— Task brief —
Copy out exactly the lines below that run from the one holding "SevenNet-0 (machine-learned potential) run on MgHgIn2F10" to the one holding "Stillinger-Weber (force field)", keeping both of those lines and no others.

-=-=-=-=-

MACE-MPA-0 (machine-learned potential) run on silver cadmium bismuth oxide (Ag₃Cd₂BiO₆) (C2/m, No. 12), (010)-plane biaxial strain: -1% (remark: without LO-TO splitting) finished: top zone-centre optical mode = 528 cm^-1
PET-MAD-S 1.6 (machine-learned potential) run on ScBiS2 (P1) (remark: doubtful; without LO-TO splitting) finished: top zone-centre optical mode = 332 cm^-1
DFT-PBEsol run on TiAgZn₂ intermetallic (Fm3̄m, No. 225), cell parameters taken from ZrAgZn₂ (remark: without LO-TO splitting) finished: top zone-centre optical mode = 205 cm^-1
DFT-PBEsol run on cobalt bismuth oxide (CoBi₂O₆) (P3̄1m, No. 162), uniaxial strain ε = +2.4% along [0001] (remark: doubtful: the cells may be in different spin or electronic states, so their differences needn't come from the stated change; without LO-TO splitting) finished: top zone-centre optical mode = 475 cm^-1
DFT-PBEsol run on TiVZn₄ intermetallic (F4̄3m, No. 216) (remark: not the ground state; without LO-TO splitting) finished: top zone-centre optical mode = 354 cm^-1
DFT-HSE06 run on SSc₂Se₃Y₂ (Pm, No. 6) (remark: without LO-TO splitting) finished: top zone-centre optical mode = 330 cm^-1
DFT-r2SCAN run on Y₆InAgZn₄ intermetallic (I4/mmm, No. 139) (remark: without LO-TO splitting) finished: top zone-centre optical mode = 176 cm^-1
DFT-PBEsol run on AlAs₂Ga₂N (Imm2, No. 44) (remark: without LO-TO splitting) finished: top zone-centre optical mode = 484 cm^-1
DFT-HSE06 run on AlGa₃N₃P (P3m1, No. 156) (remark: without LO-TO splitting) finished: top zone-centre optical mode = 737 cm^-1
DFT-PBEsol run on Cd₂HgSTe₂ (Imm2, No. 44) (remark: without LO-TO splitting) finished: top zone-centre optical mode = 236 cm^-1
DFT-PBEsol run on SnPb3S3Se (Pmmm) (remark: without LO-TO splitting) finished: top zone-centre optical mode = 201 cm^-1
DFT (LDA) run on MoSi2-type Ti2Pd (I4/mmm), -2.25% uniaxial strain along [100] (remark: without LO-TO splitting) finished: top zone-centre optical mode = 323 cm^-1
MACE-MPA-0 (machine-learned potential) run on titanium zinc indium phosphide (Ti₄ZnInP₂) (P6̄m2, No. 187) (remark: without LO-TO splitting) finished: top zone-centre optical mode = 397 cm^-1
PET-MAD-S 1.6 (machine-learned potential) run on Pb2Cd2SeSTe2 (Pm) (remark: without LO-TO splitting) finished: top zone-centre optical mode = 193 cm^-1
HSE12s run on lanthanum tin antimonide (LaSn₂Sb) (P4/mmm, No. 123) (remark: without LO-TO splitting) finished: top zone-centre optical mode = 141 cm^-1
SevenNet-0 (machine-learned potential) run on MgHgIn2F10 (P-1) (remark: without LO-TO splitting) finished: top zone-centre optical mode = 536 cm^-1
Stillinger-Weber (force field) run on cadmium mercury telluride (Cd₃Hg₂Te₅) (R3m, No. 160) (remark: without LO-TO splitting) finished: top zone-centre optical mode = 202 cm^-1
rVV10 run on indium gallium telluride (InGaTe₃) (Cmc2₁, No. 36) (remark: without LO-TO splitting) finished: top zone-centre optical mode = 209 cm^-1
GFN1-xTB (tight binding) run on AsGaIn₄P₄ (I4̄m2, No. 119) (remark: without LO-TO splitting) finished: top zone-centre optical mode = 362 cm^-1
DFT-r2SCAN run on wurtzite-derived Mg₂N₃Sb (Cmc2₁, No. 36), uniaxial strain ε = -1.6% along [001] (remark: without LO-TO splitting) finished: top zone-centre optical mode = 752 cm^-1
DFT-PBEsol run on cubic spinel Ga₂O₄Zn, uniaxially strained by +3% along [110], zero transverse strain (remark: without LO-TO splitting) finished: top zone-centre optical mode = 655 cm^-1 [measured: unstrained Ga2O4Zn (Fd-3m): highest zone-centre phonon 706 cm⁻¹ (powder, Raman)]
DFT-PBEsol run on Ti₃Pt intermetallic (Pm3̄n, No. 223), (111)-plane biaxial strain: +1% (remark: without LO-TO splitting) finished: top zone-centre optical mode = 309 cm^-1
SevenNet-0 (machine-learned potential) run on AlBiCu₂OSe₃ (P1, No. 1) (remark: without LO-TO splitting) finished: top zone-centre optical mode = 672 cm^-1
DFT-PBEsol run on chalcopyrite As₂GeMg (remark: without LO-TO splitting) finished: top zone-centre optical mode = 289 cm^-1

-=-=-=-=-

— Answer space —
SevenNet-0 (machine-learned potential) run on MgHgIn2F10 (P-1) (remark: without LO-TO splitting) finished: top zone-centre optical mode = 536 cm^-1
Stillinger-Weber (force field) run on cadmium mercury telluride (Cd₃Hg₂Te₅) (R3m, No. 160) (remark: without LO-TO splitting) finished: top zone-centre optical mode = 202 cm^-1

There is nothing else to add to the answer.